Houston frustration for Clarke

Darren Clarke’s charge in the thunderstorm affected Shell Houston Open came to a screeching halt — no thanks to the sound of screeching brakes.

Clarke, who is contesting the $6 million (€4.5m) event for a first time in three years, was three under par standing on the 18th tee — or the ninth hole of his opening round — on the Redstone course.

However, the British Open champion then sent his tee shot into water that runs the entire length down the left side and, after playing a third from the tee, Clarke was just about to hit a fourth from the fairway when a golf cart being driven down the path on the right of the hole slammed on its brakes.

Clarke and new full-time caddy, Phil Morbey stared down the driver but to no avail as Clarke’s ball found the water just left of the green, and then walked away with a triple bogey seven.

“My tee shot was poor but I could have done without that guy slamming on the brakes right on my backswing but c’est la vie,” he said.

Once again, since his Royal St George’s triumph, it was the shortest club in his bag again causing the biggest problems with Clarke paring all inward holes in a score of 72. And this despite Clarke recording just 27 putts.

He emerged from the scorer’s hut ahead of a 45-minute lunch break and then going straight into his second round pointing his index finger at putting coach, Phi Kenyon saying: “My speed was so good on the greens every putt was a foot-and-a-half short.”

Pádraig Harrington, who commenced his round from the first, officially headed the three Irish with a round of a three under par 69, one fewer than Graeme McDowell.

Harrington’s only concern was having to take a free drop in putting his tee shot into a grandstand at the back of the par three, 16th.

“I hit one of nicest shots of the day into the 16th but over the last couple of holes the wind changed,” he said.

“I watched Bill (Lunde) come up 10 yards short with his seven-iron so Ronan (Flood) and I decided on a six-iron and it just turned around when I hit and it landed over in the grandstand.

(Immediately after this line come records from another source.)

Simulation summary

[r2SCAN] La0.75Gd1.25O3 [Ia-3], random alloy: average sphere-integrated spin moment magnitude per Gd atom = 6.86 Bohr magnetons
[r2SCAN] Co0.5Pd1.5MnAl [Fm-3m], random alloy: average sphere-integrated spin moment magnitude per Co atom = 1.62 Bohr magnetons, average sphere-integrated spin moment magnitude per Pd atom = 0.23 Bohr magnetons, average sphere-integrated spin moment magnitude per Mn atom = 3.88 Bohr magnetons
[r2SCAN+U] CaCo0.25Mg0.75Si2O6 [C2/c], random alloy: average sphere-integrated spin moment magnitude per Co atom = 2.63 Bohr magnetons
[r2SCAN+U] In2V0.75Ti0.25O5 [Pna21], random alloy: average sphere-integrated spin moment magnitude per V atom = 0.75 Bohr magnetons
[r2SCAN] Co1.5Ni0.5MnGa [Fm-3m], random alloy: average sphere-integrated spin moment magnitude per Co atom = 1.06 Bohr magnetons, average sphere-integrated spin moment magnitude per Ni atom = 0.50 Bohr magnetons, average sphere-integrated spin moment magnitude per Mn atom = 3.16 Bohr magnetons, average sphere-integrated spin moment magnitude per Ga atom = 0.07 Bohr magnetons
[r2SCAN+U] V0.25Ti0.75O2 [Pnma], random alloy: average sphere-integrated spin moment magnitude per V atom = 0.77 Bohr magnetons
[r2SCAN+U] Ca0.25Sr0.75V4O9 [P4/n], random alloy: average sphere-integrated spin moment magnitude per V atom = 0.70 Bohr magnetons
[r2SCAN] CaSn0.5Rh0.5O3 [Pnma], random alloy: average sphere-integrated spin moment magnitude per Rh atom = 0.51 Bohr magnetons, average sphere-integrated spin moment magnitude per O atom = 0.06 Bohr magnetons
First-principles data

## zircon-type LuVO4 in I4_1/amd, No. 141, substitutional ruthenium on the vanadium site, 1 in every 6 substituted
r²SCAN results
substitution energy: 7.50 eV

## SrMg2P2(11-20) surface in P-3m1, No. 164, 10.7 Å thick film
mBEEF results
computed smallest direct gap: 2.067 eV

## Mg2ZrRh(100) surface in I4/mmm, No. 139, 10.7 Å thick film
HISS results
density of states within about 0.2 eV of the Fermi level: 0.553 states/eV per atom

## CoNiCu3 in Cm
r²SCAN results
volume: 11.1 Å³ per atom

## CaPt2 in P6_3/mmc, No. 194
HSE results
computed band gap: 0.00 eV

## MnGaGe in P4/nmm, No. 129
LDA results
density of states within about 0.4 eV of the Fermi level: 0.663 states/eV per atom
spin polarisation near the Fermi level: -47.07 %
largest spin moment on one atom: 1.466 μB
expt.: ordered moment = 1.66 μB (Cu2Sb type, for Mn, M(I) site)

## TiIr4Zn2Ga in P4/mmm, No. 123, neutral antisite titanium on the iridium sublattice, 32 atoms per supercell
GGA-PBEsol results
density of states within about 0.4 eV of the Fermi level: 0.323 states/eV per atom

## Na3Tl2Br5 in C2/m, No. 12, neutral bromine vacancy (4-fold site), 30 atoms per supercell
BEEF-vdW results
net spin moment of the cell: 1 μB
largest spin moment on one atom: 0.075 μB

## ordered Zr0.25Ti0.75Si0.875Ge0.125 in Cm, No. 8, neutral antisite zirconium on the titanium sublattice (site 3 of 5), 32 atoms per supercell
GGA-PBEsol results
density of states within about 0.4 eV of the Fermi level: 0.381 states/eV per atom

## WTi3O8 in P2/m, No. 10, neutral titanium vacancy (site 2 of 2), 24 atoms per supercell
PBEsol+DMFT results
largest lasting moment of a d shell in the paramagnet: 0.013 μB
largest instantaneous moment of a d shell: 1.188 μB

## TiTaCu(100) surface in P4/nmm, No. 129, 8.0 Å thick film
MACE-MPA-0 (machine-learned potential) results
surface energy: 2.04 J/m²

## MgCdZn3Te5, (010) film, about 9 Å thick (on the ordered crystal's own axes), with O for the outermost Te
HISS results
ionization potential: 6.01 eV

DFT results

Al2As3In(11-20) (P3m1, trigonal), 8.3 Å thick layer by PBE => VBM depth below vacuum 5.21 eV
{"compound": "CrTiTaO6", "space_group": "P42nm, tetragonal", "method": "r²SCAN+U", "volumetric mass density [g/cm³]": 6.48, "energy relative to the most stable decomposition products [meV per atom]": -1}
{"compound": "Ba5Sb3", "space_group": "P63/mcm, hexagonal", "method": "r²SCAN+rVV10", "compression modulus [GPa]": 29}
{"compound": "LaB2C2 (101) surface", "space_group": "P4/mbm, tetragonal", "method": "r²SCAN+rVV10", "surface energy [J/m^2]": 1.9}
{"compound": "ordered Cs0.5K0.5Se", "space_group": "Pmc21, orthorhombic", "method": "r²SCAN+rVV10", "formation energy from the elements [eV atom⁻¹]": -1.1}
{"compound": "SnONH", "space_group": "R3m", "method": "HSE06 hybrid DFT", "theoretical bandgap [eV]": 3.4}
{"compound": "Hf16Ag8SiTe7", "space_group": "P4mm, tetragonal", "method": "r2SCAN meta-GGA", "net magnetization [μ_B/atom]": 0.0}
{"compound": "Ni4TiGe3O12", "space_group": "R-3, rhombohedral", "method": "HSE06 hybrid DFT", "theoretical bandgap [eV]": 4.5}
{"compound": "BeZnSi2As4 (010) surface", "space_group": "Pc, monoclinic", "method": "the study of adsorption in HSE06 (starting from r²SCAN's structures)", "energy of hydrogen adsorption with the Heyd–Scuseria–Ernzerhof (HSE06) functional [eV]": -0.36}
{"compound": "NiCoRh4O8 (111) surface", "space_group": "F-43m, cubic", "method": "RPBE", "E_ads(H) from RPBE [eV]": -0.58, "ΔE_OH* (RPBE) [eV]": -0.35, "energy of adsorption of H minus that of OH using the Hammer–Hansen–Nørskov revised PBE (RPBE) functional [eV]": -0.23}
{"compound": "Gd2MnN3", "space_group": "Immm, orthorhombic", "method": "r2SCAN meta-GGA", "volumetric mass density [g/cm³]": 8.57, "energy relative to the most stable decomposition products [meV per atom]": -7, "cohesive energy [eV atom⁻¹]": 5.66}
{"compound": "Rb2Ni2(SO4)3 langbeinite", "method": "r²SCAN+U", "formation energy from the elements [eV atom⁻¹]": -1.8}
{"compound": "NaCa3GdPd11O16", "space_group": "Cm", "method": "HSE06 hybrid DFT", "theoretical bandgap [eV]": 0.7}
{"compound": "CsLi3Ba3Pt3", "space_group": "P4/nmm, tetragonal", "method": "r²SCAN+rVV10", "volumetric mass density [g/cm³]": 6.27, "energy relative to the most stable decomposition products [meV per atom]": 33, "cohesive energy [eV atom⁻¹]": 3.57, "total DOS at the Fermi energy [per eV per atom]": 0.48}
{"compound": "CuP15 (011) surface", "space_group": "P21/c, monoclinic", "method": "r2SCAN meta-GGA", "surface energy [J/m^2]": 0.1}
{"compound": "TiMoAl2Si2", "space_group": "P4/mmm, tetragonal", "method": "r2SCAN meta-GGA", "volume per atom [Å^3/atom]": 15}
{"compound": "AlTi4N5", "space_group": "R-3m, rhombohedral", "method": "a learned potential, on a structure that the potential relaxed and DFT didn't", "MLIP-relaxed volume (no DFT relaxation) [Å^3/atom]": 9.18, "formation energy from a machine-learning potential on its own relaxed structure without DFT relaxation [eV atom⁻¹]": -1.684, "ΔE_MLIP vs. competing phases (MLIP-relaxed, not DFT-relaxed) [meV per atom]": 78}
Simulation summary

Within DFT-r2SCAN, In4AlGaN6 (No. 6) is found to have a formation energy of -0.37 eV atom⁻¹.
ScAgSe2 (No. 164) was studied in DFT-PBEsol, where its G_Hill equals 25.40 GPa, its E_VRH equals 68.54 GPa, its C11 equals 114.7 GPa, its C12 equals 54.12 GPa and its C13 equals 55.58 GPa.
Within DFT-r2SCAN, MgCd2Hg2Se5 (No. 44) is found to have a hole conductivity effective mass (directional harmonic mean) of 0.198 m₀.
TaTiVN3 (No. 174) was studied in BEEF-vdW, where its calculated band gap Eg equals 0.00 eV.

ZnPbF6 (R-3), (10-10) face, 7.6 Å thick film | PET-MAD-S 1.6 (machine-learned potential) | surface energy 0.72 J/m²
scheelite-type CaMoO4, Te(Ca), 1/8 substitution | DFT-r2SCAN | lattice constant a 5.226 Å | lattice constant c 11.35 Å | mean distance from the doped site to its 8 nearest neighbours 2.447 Å | change in volume per atom -0.363 %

DFT results

| Crystal | Space group | Method | Bulk modulus B [GPa] |
|---|---|---|---|
| MgRhAl5 | P4/mmm | r²SCAN | 98 |
| orthorhombic Nb$_{2}$Rh$_{3}$Pt$_{3}$ | Pmmm | r²SCAN | 276 |
| monoclinic Sr$_{2}$NbMoO$_{6}$ | P2$_{1}$/c | r2SCAN+U | 169 |
| orthorhombic Y$_{3}$Au$_{4}$Al$_{4}$ | Immm | r²SCAN | 107 |
| orthorhombic V$_{4}$MoCr$_{3}$ | Pmmm | r²SCAN | 135 |
| hexagonal DyAgSn | P6$_{3}$mc | r²SCAN | 80 |
| orthorhombic NbRhS$_{4}$ | Pmn2$_{1}$ | r2SCAN+rVV10 | 47 |
| rhombohedral ScNb$_{3}$Fe$_{8}$ | R3m | r²SCAN | 156 |
| hexagonal Ta$_{2}$FeGa$_{3}$ | P6$_{3}$/mmc | r²SCAN | 180 |
| cubic RbMgF$_{3}$ | - | r²SCAN | 77 |
| tetragonal Ta$_{4}$ZnSi | I422 | r²SCAN | 215 |
| trigonal LaYPt$_{2}$Ga$_{2}$ | P-3m1 | r²SCAN | 101 |
| monoclinic Mg$_{8}$Ni$_{2}$Pt | C2/m | r²SCAN | 55 |
| monoclinic AgPS$_{2}$ | C2/c | r²SCAN | 23 |
| monoclinic MoRhPt$_{6}$ | C2/m | r²SCAN | 282 |
| monoclinic Sr$_{4}$RhPt | C2/c | r²SCAN | 31 |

Computed values

| Crystal | Symmetry | Case | Method | Computed band gap [eV] |
|---|---|---|---|---|
| La2YAg | I4/mmm | - | HSE12 | 0.0 |
| Pb2SnSTeSe | Cmcm | - | r2SCAN+rVV10 | 0.4 |
| CuPo | F-43m | - | AM05 | 0.0 |
| BaRuNi3O8 | R-3m | - | HSE | 1.7 |
| AgAuCl4 | C2/m | uniaxially strained by +4.5% along [001] | r2SCANh | 1.5 |
| NaSrHfNbO6 | P4/nmm | - | HSE | 2.4 |
| AlSH | P1 | - | mBEEF | 2.5 |
| Pt7Cu | Fm-3m | +3% biaxial strain in (001), no Poisson relaxation | rMS-RPBEl | 0.0 |
| TlLi2BiCl6 | R-3 | - | HSE | 4.3 |
| C4N4O4Sn | P2_1/c | - | rVV10 | 3.5 |
| Zn4GeTeSe4 | I4/m | - | GGA-PBEsol | 0.0 |
| RbKLu2P2O | I4mm | lattice parameters set to RbKSc2P2O values | HSE | 0.9 |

I then played a poor chip and missed my third from 18 inches.

“But it was nice to bounce straight back as I holed a good 25-footer at the 17th so all in all, four birdies and just one bogey wasn’t bad.”

While Harrington seems at ease this week the same can’t be said about his trainer, Dale Richardson. The Australian-born Richardson tumbled off his mountain bike.

Three players — defending Houston champion Phil Mickelson, fellow Masters winner Angel Cabrera and Sweden’s Carl Pettersson — were the official first round leaders on seven under par.